2. To what extent is robotic message delivery and re-tweeting likely occurring?
3. What messages and links have been sent from these accounts over the course of the electoral campaign and is there evidence of coordination between these accounts and the official campaigns?
4. Are astroturf messages more vulnerable to rebuttal than other messages?
Methods:
Data Collection
There are two sources of data for this paper. The first source of data, a panel survey, consists of a nationally representative sample of over 1700 Spanish internet users conducted during the campaign period and after the election. This survey includes questions regarding respondents' online political engagement, whether they are following a candidate or campaign via social media channels, and a series of attitudinal questions regarding respondents' evaluation of the campaigns, probability to vote, and political preferences. This data establishes the behavioural context, identifying the population of individuals who follow candidates via social media channels such as Facebook and Twitter. The corpus of campaign-related tweets and follower counts were collected from the Twitter application programming interface (API) over the 56 days between the formal closure of parliament on September 26th, 2011 and the election held on November 20th, 2011. The followers of the two presidential candidates, Rajoy and Rubalcaba, were collected 3 months after the election to determine if the accounts remained active beyond that period of campaign activity. The data were collected using a series of scripts written in the R and Python languages to track follower counts, search for campaign-related posts, download follower Ids and lookup their profiles. The data collection of user profiles was carried out using two computers on separate continents over a the same weekend so as enable simultaneous data collection of user profiles while minimizing the load on Twitter's servers. This database contains nearly 350,000 followers characterized along 22 dimensions.
Data Analysis
The data analysis is conducted using a series of statistical analyses and text mining routines in the R and Python.
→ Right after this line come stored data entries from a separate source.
{"compound": "Pca2_1 ZrO₂ (011) slab in vacuum (8 cation layers)", "system": "unpassivated film, in-plane lattice biaxially strained by +3%, c is the polar axis, surface names follow its pre-relaxation polarization", "method": "r2SCAN+rVV10", "remark": "not checked against measurements", "energy of the equally strained parent crystal relative to the unstrained bulk monoclinic (P21/c) phase [meV per cation]": 96.5}
{"compound": "single Mo adatom at a close-packed Mo(110) step with Ta occupying half of the edge sites in alternation", "method": "DFT-PBEsol", "remark": "the same calculation in r2SCAN+rVV10 missed its lab check on metal adatoms; the added element's arrangement is assumed", "adsorption energy of the adatom attached to the step from the lower terrace, free-atom reference (negative = bound) [eV]": -6.648}
{"compound": "Ru", "space_group": "P6₃/mmc", "system": "freestanding (0001) thin film (t = 0.21 nm), thickness 1 ML, temperature 300 K, current direction [1-100]", "method": "RPBE on rescaled r2SCAN geometries", "remark": "not checked against measurements", "ballistic conductance per unit width G/W [G₀/nm]": 8.83, "conductance per unit cross-section in the ballistic limit [×10¹⁵ S/m²]": 3.18, "ballistic conductance per unit area relative to bulk": 2.30, "relative conductivity σ/σ_bulk (constant-τ approximation, same τ for both)": 2.71, "relative contribution of the majority spin channel to the total ballistic conductance [%]": 38}
{"compound": "amorphous SiO₂ with 4.1 OH/nm²", "system": "full inhibitor layer of butyltrihydroxysilane (bound by Si(nBu)(OH)3 + H* → SiC4H11O2* + H2O), 1.45 nm² supercell, coverage of 2.8 molecules/nm²", "method": "r2SCAN+rVV10", "remark": "this method missed its lab check on layers' densities and losses; one patch of a glass that a learned potential made; the slab has a lower form", "mean ΔE_rxn per molecule [eV]": -0.83, "reaction energy for reinstating the most weakly bound molecule in the layer [eV]": -0.93}
{"compound": "scission of SiClN(CH₃)₂* into SiN(CH₃)₂* and Cl* on the (011) face of IrSi terminated by Si (axes b < a < c)", "method": "rev-vdW-DF2", "remark": "not checked against measurements", "reaction energy at infinite separation of the adsorbed species [eV]": 0.38}
{"compound": "silicon-doped Hf₀.₅Zr₀.₅O₂ in the polar Pca2_1 phase, Si on 9.38% of cation sites", "system": "at zero stress, single quasirandom Zr₁₅Hf₁₄Si₃O₆₄ supercell without domain walls, tensor axes: 1 long axis, 3 along P (P = 0 in fluorite)", "method": "DFT (LDA)", "remark": "not checked against measurements; uncertain, as one strain is very soft; functionals disagree widely", "piezoelectric modulus d33 [pm/V]": -3.4}
{"compound": "β-phase ZrF₄(100)", "system": "reaction Zr(OiPr)2* + 2 F* → Zr vacancy + ZrF2(OiPr)2(g) at a top Zr atom (originally bonded to 6 F), periodic surface cell, 1.54 nm² in area", "method": "rev-vdW-DF2//r2SCAN+rVV10", "remark": "not checked against measurements; a state may be metastable", "desorption energy of the volatile etch product [eV]": 3.28}
{"compound": "wurtzite GaN with 4.17% Sr and 4.17% Ti on the cation sublattice", "system": "fully relaxed Ga₄₄Sr₂Ti₂N₄₈ supercell, one special quasi-random structure", "method": "DFT-PBEsol", "remark": "not checked against measurements", "cell length a [Å]": 3.219, "lattice parameter c [Å]": 5.218}
{"compound": "(0001) face of 4H-SiC with each surface silicon capped by a single hydrogen atom", "system": "band of the umbrella of CH3 bonded to Si (3 modes per cell) at the reacting site after the step Si-H* + SiMe3(NMe2) → Si-SiMe3* + HNMe2, computational cell 1.0 nm² in area", "method": "rev-vdW-DF2", "remark": "not checked against measurements; the product may have lower forms", "infrared intensity per cell for polarization perpendicular to the surface [km/mol]": 6.0}
{"compound": "amorphous InGaZnO₄ with a low mass density of 5.24 g cm⁻³", "system": "Zn atom (bonded to 4 O; 3.16 Å from the defect) at an O vacancy holding one H (charge -1; as H on metal; the missing O was bonded to 1 In, 1 Ga and 1 Zn; nearest metals In at 1.5 Å, Ga at 1.7 Å, Zn at 1.9 Å, Zn at 3.4 Å and Zn at 3.4 Å)", "method": "HSE06 on r2SCAN geometries", "remark": "such values missed their lab check; a learned potential made the glass; metals trap two of the electrons, and in HSE06 such forms are almost never as stable as charge +1", "nuclear quadrupole coupling constant C_Q of ⁶⁷Zn [MHz]": -17.6}
{"compound": "a-In-Zn-O (cation ratio In:Zn = 1:3)", "system": "O atom (neighbours Zn at 1.98 Å (which has 4 O), Zn at 1.99 Å (4 O), Zn at 2.06 Å (3 O), In at 2.10 Å (5 O); 2.74 Å from the defect) at an O vacancy (charge 0; the missing O was bonded to 2 In and 2 Zn; nearest metals Zn at 1.6 Å, Zn at 1.8 Å, In at 1.9 Å, In at 2.8 Å and Zn at 2.9 Å)", "method": "DFT-r2SCAN", "remark": "not checked against measurements; a learned potential made the glass; with the core hole its sign may differ", "O 1s binding energy shift in the initial-state approximation, relative to the O mean in the pristine film [eV]": 0.31, "initial-state O 1s core-level binding energy shift relative to the same atom in the defect-free structure [eV]": 0.21}
{"compound": "gaseous BMe2Cl", "system": "name: chlorodimethylborane", "method": "B2GP-PLYP-D3(BJ)//ωB97X-D3(BJ)", "remark": "not checked against measurements; the ion is at best metastable", "AEA [eV]": -0.45, "anion VDE [eV]": 0.37}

1. Regression analyses of based on panel data. These regressions will identify the factors which motivate individuals to follow campaigns via social media channels and construct a profile of new social media users between the pre and post election panels.
2. Identification of dubious followers. For each candidate an estimation of the overall percentage of dubious followers is created using criteria such as the account creation date, whether it has a default profile, the number and diversity of posts, and evaluations of their campaign engagement.
3. Meme diffusion. The most common links and terminological clusters posted during the campaign on Facebook or Twitter are identified. The repetition of these links and clusters is charted over time and with respect to the role of bots with simultaneous identical posts or re-tweets in message and link repetition.
Results
Conclusions
At this point we can provide some preliminary observations based on the survey evidence and some of the data collected from Twitter. The survey evidence suggests that while interest in the election is a factor behind individuals following campaigns online, support for either of the main candidates was not. These results also hold true for whether or not a person uses social media. There are two areas that suggest relative Rubalcaba's Twitter following, Rajoy's is more likely to contain fake followers: the date on which their followers accounts were created and the level of identical statuses among their respective groups of followers.
Contrary to what one would expect from the survey evidence, a high proportion of Rajoy's followers had accounts created during the electoral campaign. Second, Rajoy's following contained a higher percentage of accounts with zero tweets, suggesting relatively inactive accounts, as well as exactly identical tweets, suggesting automated tweeting.